The first flight by Orville Wright, of 120 feet (37 m) in 12 seconds, was recorded in a famous photograph. In the fourth flight of the same day, Wilbur Wright flew 852 feet (260 m) in 59 seconds. The flights were witnessed by three coastal lifesaving crewmen, a local businessman, and a boy from the village, making these the first public flights and the first well-documented ones.
Orville described the final flight of the day: “The first few hundred feet were up and down, as before, but by the time three hundred feet had been covered, the machine was under much better control. The course for the next four or five hundred feet had but little undulation. However, when out about eight hundred feet the machine began pitching again, and, in one of its darts downward, struck the ground. The distance over the ground was measured to be 852 feet (260 m); the time of the flight was 59 seconds. The frame supporting the front rudder was badly broken, but the main part of the machine was not injured at all. We estimated that the machine could be put in condition for flight again in about a day or two.” They flew only about ten feet above the ground as a safety precaution, so they had little room to maneuver, and all four flights in the gusty winds ended in a bumpy and unintended “landing”. Modern analysis by Professor Fred E. C. Culick and Henry R. Rex (1985) has demonstrated that the 1903 Wright Flyer was so unstable as to be almost unmanageable by anyone but the Wrights, who had trained themselves in the 1902 glider.

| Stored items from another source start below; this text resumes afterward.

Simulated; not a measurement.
{"property": "XPS core-level shifts at a defect", "host": "β-Si₃N₄", "formula": "Si3N4", "space_group": "P6_3/m", "defect": "C on a site of Si next to an interstitial H", "symbol": "C_Si–H_i(-3)", "charge": -3, "series": ["Core-level shifts of C in β-Si₃N₄", "Core-level shifts of the host's atoms around a guest on a site of Si next to an interstitial H in β-Si₃N₄"], "method": "Every value is calculated by DFT, and not measured, in the plane-wave PAW program VASP 6.6.1. The cell has 168 sites, on a lattice from r²SCAN in our DFT code, with one mean-value k-point, a cutoff of 410 eV and the PAW files C, H, N and Si_GW. The start is the lowest state of this charge in an earlier search of many sites, shapes and spins, in r²SCAN and HSE06. Its relaxation is in the meta-GGA r²SCAN, as a closed shell. That state's bonds, charges and core levels are used to choose at most three atoms, within 5.5 Å of the defect. On that structure, r²SCAN, the screened hybrid HSE06 and the GGA PBEsol give each one's binding energy as the difference of two total energies (ΔSCF), without and with a whole core hole. Its electron leaves the cell, the valence electrons relax, and the atoms and the other core electrons are held. The hole has no spin, and there is no spin–orbit coupling. Such an energy holds a constant of the PAW file, so only its shift is given, from a reference in the same supercell. Our own code aligns each cell with the perfect one by its far atoms' core levels, and takes out the potential of a charged defect's images, as Kumagai and Oba's point charges (Phys. Rev. B 89, 195205) in the crystal's calculated static permittivity. Bader charges are from critic2. The warm-ups start from neutral atoms' density, which in a charged cell draws a harmless warning from VASP's mixer (BRMIX).", "definitions": "A positive shift is to a higher binding energy. It's that between two peaks of one sample, with one Fermi level, in the limit of few defects. A defect that moves the Fermi level also moves all the peaks together, which isn't counted. A charged defect's own potential is counted, with no screening by free carriers or by a nearby defect of the other sign. The initial-state part is from the Kohn–Sham core level in the ground state, and the screening part is the rest, which is negative where the electrons screen the hole better than at the reference. The final state is the one that an SCF with a closed shell reached, and there are no satellites, widths or intensities. Few atoms lie beside a dilute defect, so a shift doesn't show that its peak could be seen. A small v is a vacancy.", "lab_check": "This method missed its lab check, whose mark was a mean miss of 25%. On 36 shifts of a host's atom with one or two known bonds changed, r²SCAN's mean miss was 0.63 eV, or 56% of the measured shifts' mean size (59% in HSE06 and 52% in PBEsol). Of the 34 that were measured at 0.3 eV or more, it gave 33 the right sign and 1 almost no shift, but it gave the smaller shift of Si–H in silicon the wrong sign. All are lines of O, C, Si, Ge or As, so no metal's line was checked, and none was measured at a lone defect in a bulk crystal. They are of the same bond at a surface, at an interface or in a film, where its strain, screening and charge differ. Our shift was too large in 13 of the 14 where our defect was charged (mostly O–H), and too small in 15 of the 22 where it was neutral. On 6 shifts between two forms of a guest, mostly in heavily doped or implanted samples, r²SCAN's mean miss was 2.55 eV (89%), with every sign right. Most of that miss is from two shifts in SiO₂ between forms of opposite charge, which it made about 2.5 times too large.", "known_error": "In our tests in r²SCAN, a cell about twice as large moved 35 shifts at 16 charged defects by a mean 0.02 eV (1.5% of their mean size) and at most 0.08, and 12 shifts at 6 neutral ones by a mean 0.04 eV (6%) and at most 0.15, at a deep defect in silicon. A cutoff of 600 eV with harder PAW files for the light elements moved 20 shifts by a mean 0.01 eV (0.7%). Like atoms' core levels in the perfect cells differ by up to 0.04 eV, and mostly by under 0.01, so a shift of under 0.1 eV means little. Searching 61 defects again, with three times the random moves, found a lower state at 7 of their 183 stable charges (4%).", "notes": ["H has no core level.", "In our tests on a few gas molecules, the frozen core of this PAW file for Si made Si 2p shifts about 10% larger than all-electron ΔSCF's in PySCF with bonds to F or Cl, and about 20% with bonds to O."], "lines": [{"line": "C 1s", "atom": "C1", "which": "the defect's own C", "neighbours_in_r²SCAN": "1 H at 1.07 Å, 2 N at 1.51 to 1.53 Å and 1 Si at 2.00 Å", "Bader_charge_in_r²SCAN_e": -0.04, "against": "the line of C_Si(0) in the same crystal", "shift_eV": {"r²SCAN": -6.37, "HSE06": -6.49, "PBEsol": -6.13}, "agreement_between_methods": "The three methods agree on the sign. They span 0.36 eV, or 6% of their mean size.", "parts_in_r²SCAN_eV": {"initial_state": -6.51, "screening": 0.14}, "alignment_and_images_included_in_r²SCAN_eV": -1.2, "reference_sites_in_r²SCAN": [{"neighbours": "4 N at 1.52 to 1.54 Å", "Bader_charge_e": 1.2}]}, {"line": "N 1s", "atom": "N4", "which": "the N whose bonds the defect changes most, or one of several such, which is on or near a site of its own, 1.5 Å from the nearest part of the defect", "neighbours_in_r²SCAN": "1 C at 1.53 Å and 2 Si at 1.69 to 1.74 Å", "Bader_charge_in_r²SCAN_e": -1.93, "against": "the line of N on the same kind of site in the perfect crystal", "shift_eV": {"r²SCAN": -1.31, "HSE06": -1.3, "PBEsol": -1.23}, "shift_from_the_mean_line_of_all_its_sites_eV": {"r²SCAN": -1.61, "HSE06": -1.6, "PBEsol": -1.52}, "agreement_between_methods": "The three methods agree on the sign. They span 0.08 eV, or 6% of their mean size.", "parts_in_r²SCAN_eV": {"initial_state": -1.15, "screening": -0.16}, "alignment_and_images_included_in_r²SCAN_eV": -1.26, "reference_sites_in_r²SCAN": [{"share": 0.75, "neighbours": "3 Si at 1.73 to 1.74 Å", "Bader_charge_e": -2.31, "shift_from_the_mean_eV": 0.1}, {"is_this_atom's": true, "share": 0.25, "neighbours": "3 Si at 1.73 Å", "Bader_charge_e": -2.31, "shift_from_the_mean_eV": -0.3}]}, {"line": "Si 2p", "atom": "Si6", "which": "the Si whose bonds the defect changes most, or one of several such, which is on or near a site of its own, 2.0 Å from the nearest part of the defect", "neighbours_in_r²SCAN": "4 N at 1.73 to 2.08 Å and 1 C at 2.00 Å", "Bader_charge_in_r²SCAN_e": 3.02, "against": "the line of Si in the perfect crystal", "shift_eV": {"r²SCAN": -2.31, "HSE06": -2.28, "PBEsol": -2.24}, "agreement_between_methods": "The three methods agree on the sign. They span 0.07 eV, or 3% of their mean size.", "parts_in_r²SCAN_eV": {"initial_state": -2.05, "screening": -0.26}, "alignment_and_images_included_in_r²SCAN_eV": -1.25, "reference_sites_in_r²SCAN": [{"neighbours": "4 N at 1.73 to 1.74 Å", "Bader_charge_e": 3.08}]}], "structure_in_r²SCAN": {"shape": "One C lies 0.76 Å from a 4-fold site of Si, with 1 H at 1.07 Å, 2 N at 1.51 to 1.53 Å and 1 Si at 2.00 Å. One H lies between the sites, with 1 C at 1.07 Å and 3 N at 1.84 to 2.05 Å. Those two atoms are 1.07 Å apart. Of the host's other atoms, these have drawn together: Si–N from 3.11 to 1.89 Å.", "largest_force_eV_per_Å": 0.02, "triplet_above_the_closed_shell_at_this_structure_and_k_point_eV": 4.28, "nearest_and_most_shifted_atoms": {"columns": "atom, x, y and z (Å from the defect's middle), Bader charge (e), and initial-state shift (eV; C 1s, N 1s and Si 2p) from its own site in the perfect crystal, or for one of the defect's own atoms from its reference", "rows": ["C1 0.405 0.238 -0.256 -0.04 -6.51", "H2 -0.405 -0.238 0.256 +0.18 –", "N3 1.629 -0.504 0.227 -1.97 -1.21", "N4 0.284 1.691 0.210 -1.93 -1.15", "N5 -1.043 -0.496 1.959 -2.22 -3.69", "Si6 -0.051 0.109 -2.199 +3.02 -2.05", "N7 -1.646 -0.135 -1.586 -2.26 -3.15", "Si8 2.400 -1.119 -1.179 +3.07 -1.54", "Si9 1.807 2.429 0.276 +3.08 -1.35", "Si10 -2.302 -1.498 1.775 +3.08 -2.11", "N11 1.507 -0.716 -2.596 -2.30 -1.47", "Si12 -2.464 -1.527 -1.194 +3.06 -2.12", "N13 0.149 1.794 -2.626 -2.31 -1.60", "N14 -2.264 -2.456 0.283 -2.32 -1.31", "Si15 -1.159 2.653 0.276 +3.07 -1.21", "N16 -2.605 1.712 0.296 -2.31 -1.65", "Si17 -0.123 -0.011 3.193 +3.08 -2.20", "N18 -3.889 -0.579 -1.080 -2.31 -2.03", "N19 -0.807 -0.500 -4.037 -2.26 -2.23"]}, "references": {"C_Si(0)": "One C lies on a 4-fold site of Si, with 4 N at 1.52 to 1.54 Å."}, "primitive_cell_Å": ["0.0000 0.0000 -2.9061", "3.8027 -6.5865 0.0000", "-7.6055 0.0000 0.0000"], "supercell_matrix": [[0, 2, 1], [0, 1, -1], [-4, -1, 0]], "nearest_image_Å": 13.2}, "run_times": ["r²SCAN relaxation in VASP, with core levels and a triplet's single point (169 atoms): 589 s on 16 vCPUs (AMD EPYC).", "r²SCAN relaxation of the perfect cell in VASP, with core levels and Bader charges (168 atoms): 447 s on 16 vCPUs (AMD EPYC).", "r²SCAN relaxation in VASP, with core levels, a triplet's single point and Bader charges (168 atoms): 821 s on 16 vCPUs (AMD EPYC).", "r²SCAN single point in VASP, and its Bader charges in critic2, 3 runs (168 to 169 atoms): 213 to 265 s each on 16 vCPUs (AMD EPYC).", "r²SCAN single points without a core hole and with each, in VASP, from a semilocal warm-up, 4 runs (168 to 169 atoms): 382 to 740 s each on 16 vCPUs (AMD EPYC).", "r²SCAN single point without a core hole, in VASP, from a semilocal warm-up (168 atoms): 213 s on 16 vCPUs (AMD EPYC).", "HSE06 single point without a core hole, in VASP, from a semilocal warm-up, 3 runs (168 to 169 atoms): 684 to 956 s each on 16 vCPUs (AMD EPYC, Intel Xeon).", "HSE06 single point with a core hole, in VASP, from a semilocal warm-up, 7 runs (168 to 169 atoms): 522 to 1,046 s each on 16 vCPUs (AMD EPYC, Intel Xeon).", "PBEsol single points without a core hole and with each, in VASP, from a semilocal warm-up, 4 runs (168 to 169 atoms): 148 to 501 s each on 16 vCPUs (AMD EPYC, Intel Xeon).", "PBEsol single point without a core hole, in VASP, from a semilocal warm-up (168 atoms): 168 s on 16 vCPUs (AMD EPYC)."]}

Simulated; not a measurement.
{"kind": "a ferroelectric domain wall's energy and its barrier to moving", "material": "ZrO₂", "phase": "the polar orthorhombic phase (Pca2₁), with its long axis a, its polar and spacer layers of oxygen stacked along b, and its polar axis c. Its non-polar parent is taken as the cubic fluorite", "condition": "a bulk crystal strained across its polar axis, by 0% along a and −1.5% along b, with c relaxed, as in a film", "wall": "180° wall on (010), with the tetragonal pattern reversed and the polar layers shifted by half a cell", "domains": "B is A under the operation (−a,−b,−c) about a cation's site of the cubic fluorite. The tetragonal pattern is the oxygen columns' alternating shift along a.", "route": "As the wall moves, each oxygen stays within its own tetrahedron of cations.", "method": "Plane-wave PAW DFT at 0 K, with no applied field and no zero-point energy, in our DFT code, whose builds are named with the runs below. The main method is r²SCAN+rVV10, on whose forces the structures were relaxed. The periodic cell has 132 sites and two walls, and is 55 Å long. Its first two vectors are the single domain's, and its third was free, under that domain's own stress, so that the energies are enthalpies. The two domains were joined at a plane and relaxed, from 1 start. The learned potential PET-MAD then relaxed 15 shaken or shifted copies of one wall, and found no other low form. The step is a climbing elastic band of 11 images, on which one wall moves by 4.98 Å to its next like place, everywhere at once. PET-MAD relaxed 4 starting paths, and DFT 2 of them, with steps that the potential proposed. For those starts and steps, a rough term for long-range electric fields was added to the potential. All that was done again in r²SCAN and PBEsol, each from its own relaxed crystal. The values in LDA and HSE06 are single points on the main method's structures, stretched to each one's own lattice, which tend to agree better than separate relaxations would. Our DFT code's energies are on a 4×4×1 k-mesh through Γ, where the relaxations had it shifted, at a cutoff of 540 eV (510 in HSE06). Its search for lower electronic states was on for each of those points, which were closed shells, without spin. A real wall moves far more easily, by small nuclei and with the help of heat.", "numerical_checks": "In a few early wurtzites and PbTiO₃, VASP's wall energies and barriers on the same structures lay within 3% of these. In 19 walls a search three times as wide changed no energy by over 0.1%, and lowered no barrier by over 3.4 mJ/m² (7%). But in four walls of LiNbO₃ and LiTaO₃, picked because they broke a trend, such a search moved barriers by up to 16%. In 14 short cells the RPA's wall energies lay within 7% of r²SCAN's, and its barriers within 7% in eight wurtzites and PbTiO₃, but 3 to 51% higher in five fluorites. In longer cells GaN's values moved by under 1%, and the energy and barrier of PbTiO₃'s 90° wall by 1.5 and 11%.", "series": ["The 180° wall on (010), with the tetragonal pattern reversed and the polar layers shifted by half a cell, moving so that each oxygen stays within its own tetrahedron of cations, in bulk ZrO₂ that is strained across its polar axis, changing the strain along b"], "lab_check": "No measured wall energy, barrier or binding energy was found for HfO₂ or ZrO₂, so these values are unchecked. Of the first twelve 180° walls calculated in Hf₀.₅Zr₀.₅O₂, the main method's lowest is the one that is locally Pbca, which is the one that has been imaged (PMC8814215). That is a weak test, since earlier calculations agree. A preprint's line scans find more La at two of HfO₂'s walls than in the domains (arXiv:2603.15041), and our mark, set beforehand, was that La paired with a vacancy binds by over 0.05 eV at more than half of the walls. It does so at four of the six that were calculated, one of them by only 0.07 eV, and the other two give no binding, since the vacancy hops. That too is weak, as it tests only a sign, and our rule for telling a hop was settled after those runs.", "doubts": ["Some of these results are doubtful; see the notes after them."], "wall_energy_mJ_per_m2": {"r²SCAN+rVV10": 260.1, "r²SCAN": 257.6, "PBEsol": 303.3, "LDA": 251.8, "HSE06": 250.6}, "energy_of_the_higher_form_that_the_plain_join_relaxed_to_mJ_per_m2": {"r²SCAN+rVV10": 372.0, "LDA": 356.1, "HSE06": 356.8}, "barrier_to_one_step_mJ_per_m2": {"r²SCAN+rVV10": 419.2, "r²SCAN": 426.9, "PBEsol": 327.4, "LDA": 369.1, "HSE06": 405.4}, "agreement": "The methods agree on the sign of the wall's energy, and span 17% of the largest value. The methods agree on the sign of the barrier, and span 23% of the largest value.", "frame": "The wall lies in the xy plane, with the domain A above it and B below, and a step moves it upwards, so that B grows. From the non-polar parent, A's cations are shifted against its anions towards +x, and B's towards −x, and at a 90° wall both towards +z as well. A row is a line of atoms along x.", "in_r²SCAN+rVV10": {"single_domain": {"lattice_Å": {"a": 5.271, "b": 4.984, "c": 5.109}, "tensile_stress_GPa": {"a": -1.7, "b": -5.1, "c": 0.0}, "change_of_polarisation_as_the_wall_passes_by_Berry_phases_µC_per_cm2": 113.4}, "expansion_across_the_wall_pm": 6, "offset_of_A's_cation_lattice_from_B's_along_x_and_y_pm": [-9, 0], "rows_across_the_wall": {"columns": "element, height above the wall (Å), shift along x (Å) from the middle of its four cations in the cubic parent", "rows": ["O -6.5 -0.001", "O -6.5 0.001", "O -4.0 0.625", "O -4.0 0.639", "O -1.5 0.014", "O -1.5 -0.020", "O 1.0 -0.587", "O 1.0 -0.537", "O 3.4 0.002", "O 3.4 -0.101", "O 5.9 -0.122", "O 5.9 -0.009", "O 8.4 -0.462", "O 8.4 -0.520"]}, "bonds_and_charges": {"about": "An ion's neighbours are the counter-ions within 1.27 times the mean of its three shortest bonds.", "in_a_domain": {"Zr": {"ions_by_number_of_neighbours": {"7": 4}, "shortest_mean_longest_bond_Å": [2.024, 2.154, 2.238], "least_and_most_Bader_charge": [2.69, 2.69]}, "O": {"least_and_most_Bader_charge": [-1.35, -1.34]}}, "within_2.9_Å_of_the_wall": {"Zr": {"ions_by_number_of_neighbours": {"7": 6}, "shortest_mean_longest_bond_Å": [2.007, 2.156, 2.299], "least_and_most_Bader_charge": [2.69, 2.69]}, "O": {"least_and_most_Bader_charge": [-1.35, -1.33]}}, "the_same_at_the_top_of_the_step": {"O": {"least_and_most_Bader_charge": [-1.36, -1.33]}, "Zr": {"ions_by_number_of_neighbours": {"8": 4}, "shortest_mean_longest_bond_Å": [2.059, 2.231, 2.59], "least_and_most_Bader_charge": [2.7, 2.72]}}}, "step": {"wall's_area_in_the_cell_Å2": 26.9, "images'_energies_meV": [0, 17, 87, 216, 414, 611, 705, 627, 431, 227, 164, 39, 0], "share_of_the_step's_dipole_by_formal_charges": [0.0, 0.01, 0.01, 0.05, 0.13, 0.22, 0.26, 0.58, 0.75, 0.86, 0.93, 0.97, 1.0], "furthest_move": "O, by 1.79 Å", "field_that_would_tilt_every_image_below_the_start_to_first_order_MV_per_cm": 34.0}}, "in_r²SCAN": {"lattice_Å": {"a": 5.286, "b": 4.996, "c": 5.123}, "tensile_stress_GPa": {"a": -1.6, "b": -5.1, "c": 0.0}, "change_of_polarisation_as_the_wall_passes_by_Berry_phases_µC_per_cm2": 109.1}, "in_PBEsol": {"lattice_Å": {"a": 5.256, "b": 4.974, "c": 5.097}, "tensile_stress_GPa": {"a": -1.7, "b": -4.9, "c": 0.0}, "change_of_polarisation_as_the_wall_passes_by_Berry_phases_µC_per_cm2": 114.6}, "band_edges": {"about": "On the k-mesh, with the potentials lined up in the middles of the domains.", "r²SCAN+rVV10": {"gap_of_a_single_domain_eV": 4.375, "gap_of_the_cell_with_walls_eV": 3.856, "shifts_of_its_valence_and_conduction_edges_eV": [0.43, -0.09]}, "HSE06": {"gap_of_a_single_domain_eV": 5.497, "gap_of_the_cell_with_walls_eV": 4.952, "shifts_of_its_valence_and_conduction_edges_eV": [0.45, -0.1]}}, "structure_in_r²SCAN+rVV10": {"about": "The atoms within 5.5 Å of the plane where the domains were joined, in Å.", "cell": [[5.109, 0.0, 0.0], [0.0, 5.271, 0.0], [0.184, 0.0, 54.954]], "atoms": ["Zr 0.072 -0.173 -5.095", "Zr 2.626 2.809 -5.095", "O 1.962 1.970 -3.374", "O 4.517 0.666 -3.374", "O 1.976 4.603 -4.149", "O 4.531 3.304 -4.149", "Zr 0.049 2.460 -2.417", "Zr 2.604 0.176 -2.417", "O 1.321 1.263 -1.056", "O 3.876 1.373 -1.056", "O 1.287 4.020 -1.500", "O 3.842 3.888 -1.500", "Zr 0.010 -0.166 -0.128", "Zr 2.565 2.802 -0.128", "O 0.656 0.707 1.560", "O 3.210 1.929 1.560", "O 0.706 3.345 0.862", "O 3.260 4.563 0.862", "Zr -0.079 2.516 2.537", "Zr 2.476 0.120 2.537", "O 1.255 1.535 3.835", "O 3.810 1.101 3.835", "O 1.152 4.141 3.599", "O 3.707 3.766 3.599", "Zr 0.031 -0.009 4.976", "Zr 2.586 2.645 4.977"]}, "notes_on_the_results": {"doubts": ["In PBEsol: The cell's two walls aren't alike, so the energy rests on their mean, while the step is one's.", "In PBEsol: The band passes a form that lies at least 95 meV below both its ends (15% of its height), which the values leave out."]}, "run_times": ["r²SCAN+rVV10 relaxation of the unit cell in our DFT code, with starts or steps proposed by the learned potential PET-MAD, and its Berry phases, 2 runs (12 atoms): 42 to 51 s each on 8 vCPUs (AMD EPYC).", "r²SCAN+rVV10 relaxations and elastic bands of a clean wall in our DFT code, with starts or steps proposed by the learned potential PET-MAD and a rough term for long-range fields (132 atoms): 27,127 s on 16 vCPUs (Intel Xeon).", "r²SCAN+rVV10 single points in our DFT code, with a search for lower electronic states (132 atoms): 2,804 s on 16 vCPUs (Intel Xeon).", "LDA relaxation of the unit cell in our DFT code, with starts or steps proposed by the learned potential PET-MAD, and its Berry phases, 2 runs (12 atoms): 42 to 120 s each on 8 vCPUs (AMD EPYC, Intel Xeon).", "LDA single points in our DFT code, with a search for lower electronic states (132 atoms): 379 s on 16 vCPUs (Intel Xeon).", "HSE06 relaxation of the unit cell in our DFT code, with starts or steps proposed by the learned potential PET-MAD, 2 runs (12 atoms): 51 to 73 s each on 8 vCPUs (AMD EPYC).", "a step, with no result as it ran out of memory: 2,033 s on 16 vCPUs (Intel Xeon).", "HSE06 single points in our DFT code, with a search for lower electronic states (132 atoms): 3,999 s on 32 vCPUs (AMD EPYC).", "r²SCAN relaxation of the unit cell in our DFT code, with starts or steps proposed by the learned potential PET-MAD, and its Berry phases, 2 runs (12 atoms): 49 to 427 s each on 8 vCPUs (AMD EPYC, Intel Xeon).", "r²SCAN relaxations and elastic bands of a clean wall in our DFT code, with starts or steps proposed by the learned potential PET-MAD and a rough term for long-range fields (132 atoms): 15,115 s on 16 vCPUs (Intel Xeon).", "r²SCAN single points in our DFT code, with a search for lower electronic states (132 atoms): 812 s on 16 vCPUs (Intel Xeon).", "PBEsol relaxation of the unit cell in our DFT code, with starts or steps proposed by the learned potential PET-MAD, and its Berry phases, 2 runs (12 atoms): 51 to 59 s each on 8 vCPUs (AMD EPYC).", "PBEsol relaxations and elastic bands of a clean wall in our DFT code, with starts or steps proposed by the learned potential PET-MAD and a rough term for long-range fields (132 atoms): 18,820 s on 16 vCPUs (Intel Xeon).", "PBEsol single points in our DFT code, with a search for lower electronic states (132 atoms): 354 s on 16 vCPUs (Intel Xeon)."]}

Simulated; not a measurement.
{"pair": "Mg–W", "atomic_numbers": [12, 74], "series": ["Short-range repulsion between Mg and another atom", "Short-range repulsion between W and another atom"], "about": "The energy of two neutral atoms as they're pushed together, over that of the separate atoms in the same method. It sets how an ion scatters and slows in plasma etching, sputtering and implantation. Each value is that of the lowest electronic state found with the nuclei at rest. A real collision can be too fast to stay in that state, and can eject electrons, and in a solid the neighbours change the last few eV.", "method": "All-electron calculations in PySCF, spin-unrestricted, with scalar relativity (spin-free X2C), Gaussian nuclei, density fitting and no spin–orbit coupling. The basis is Dyall's uncontracted all-electron triple-zeta one, to which we added even-tempered diffuse functions, and d and f functions in its gaps. It has no counterpoise correction. Of the functionals, r²SCAN is the main one, and only ωB97M-V has a term for dispersion.", "search": "At each distance r²SCAN searched the spins and the numbers of filled σ, π, δ and φ orbitals, in the like double-zeta basis, with real orbitals and the symmetry C2v. It moved one electron at a time, tried the neighbouring distances' configurations and orbitals, and tried opposite spins on the two atoms. The other methods ranked up to twelve of its configurations within 2 eV of its lowest, in that basis. Its own lowest few and each of theirs were then run in the triple-zeta basis, where each method gives its lowest. They all start from r²SCAN's orbitals, so they can miss a state that it puts higher or lacks, as where Hartree–Fock would part the two spins further, or slide into another of the same symmetry. For each free atom, up to eight within 2 eV were run in every method. A d-block atom was also run from every high-spin filling of its s and d orbitals, and of their hybrids. Under about 100 eV, Hartree–Fock then made a like search of its own for the pair, and gives the lower of its two results. MP2 and CCSD(T) weren't run on that search's states.", "correlated_methods": "CCSD(T) is unrestricted MP2 in the triple-zeta basis, plus the difference between CCSD(T) and MP2 in the double-zeta one, without its highest empty orbitals. For the pair it's the lowest over the configurations that are lowest in r²SCAN, ωB97M-V or MP2. A run with an amplitude over 0.6 has broken down, and isn't counted, for the pair or for an atom. CCSD(T) also needs the same Hartree–Fock determinant in both bases. So under 100 eV it isn't given where a jump in the difference between their MP2 correlation energies suggests otherwise, as at about 0.2% of points. MP2 and CCSD(T) correlate the outer 38 of the 86 electrons, and are given only at distances where a gap still lies between those and the rest. In MP2 tests of four heavy pairs that freeze shallow shells, that raised the repulsion by up to 4% at 20 to 110 eV, and by up to 16% at a few eV.", "formulas": "ZBL, Kr–C and Molière aren't calculations of this pair. They're the general screened Coulomb formulas that simulators of sputtering and implantation use, with the last two on Firsov's screening length, as in SDTrimSP's manual (Mutzke et al., report IPP 2019-02).", "numerical_checks": "A sample of 87 pairs was searched again, about twice as widely. Atoms with open d shells are the hardest to search, and there is one such atom in 38 of those pairs, and two in 13. Of the sample's 1810 distances, the second search was over 0.05 eV lower at 5 (at worst by 0.08 eV, for Mg–La at 2.2 Å, or 4% of its energy of 2.11 eV), and the first at 4 (at worst by 0.12 eV, for Br–Zr at 2 Å, or 7.1% of its energy of -1.67 eV). At 24 test geometries of 12 pairs, a much finer grid, exact integrals on the same density, and dropping fewer nearly dependent functions each moved r²SCAN's repulsion by at most 0.004 eV, and at most 0.7%.", "lab_check": "This sort of pair hasn't been checked against measurements, which we have only for pairs of noble gases. Pairs of noble gases missed our check against 26 curves of 14 pairs, which were fitted to the scattering of fast beams between 1954 and 1974, and mostly come from one review (Leonas, Sov. Phys. Usp. 15, 266 (1973)). At the middles of those curves, from 0.4 to 78 eV, r²SCAN's closest approach is off by a mean 5.4% (the mark was 5%, the signed mean is +3.7% and the worst 13%), CCSD(T)'s by 5.4% and the ZBL formula's by 9.7%. In its changes between pairs, of a mean 0.61 Å, r²SCAN is off by 21% (the mark was a third), with the right sign in 219 of the 222 over 0.1 Å.", "doubts": ["All the methods lack spin–orbit coupling, which is strong in W. In rough tests of six pairs with W, Pt, Pb or Bi (smeared r²SCAN without spin, in the double-zeta basis), it raised the repulsion by 8 to 48% at 2 to 5 eV, and moved it by up to 5% near 35 eV, and by at most 0.6% over 200 eV. So the last few eV are probably too low, and the free atom's spin needn't be the real one's.", "Some of these results are doubtful; see the notes after them."], "free_atoms_in_r²SCAN": {"Mg": {"spin": 0, "highest_filled_level_eV": -4.82}, "W": {"spin": 6, "highest_filled_level_eV": -4.3}}, "energies_eV": [{"distance_Å": 0.25, "r²SCAN": 8435.2, "LDA": 8422.1, "PBE0": 8433.4,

The Wrights continued flying at Huffman Prairie near Dayton, Ohio in 1904–05. In May 1904 they introduced the Flyer II, a heavier and improved version of the original Flyer. On June 23, 1905 they first flew a third machine, the Flyer III. After a severe crash on 14 July 1905, they rebuilt the Flyer III and made important design changes. They almost doubled the size of the elevator and rudder and moved them about twice the distance from the wings. They added two fixed vertical vanes (called “blinkers”) between the elevators, and gave the wings a very slight dihedral. They disconnected the rudder from the wing-warping control, and as in all future aircraft, placed it on a separate control handle. When flights resumed the results were immediate. The serious pitch instability that hampered Flyers I and II was significantly reduced, so repeated minor crashes were eliminated. Flights with the redesigned Flyer III started lasting over 10 minutes, then 20, then 30. Flyer III became the first practical aircraft (though without wheels and needing a launching device), flying consistently under full control and bringing its pilot back to the starting point safely and landing without damage. On 5 October 1905, Wilbur flew 24 miles (39 km) in 39 minutes 23 seconds.”
According to the April 1907 issue of the Scientific American magazine, the Wright brothers seemed to have the most advanced knowledge of heavier-than-air navigation at the time. However, the same magazine issue also claimed that no public flight had been made in the United States before its April 1907 issue. Hence, they devised the Scientific American Aeronautic Trophy in order to encourage the development of a heavier-than-air flying machine.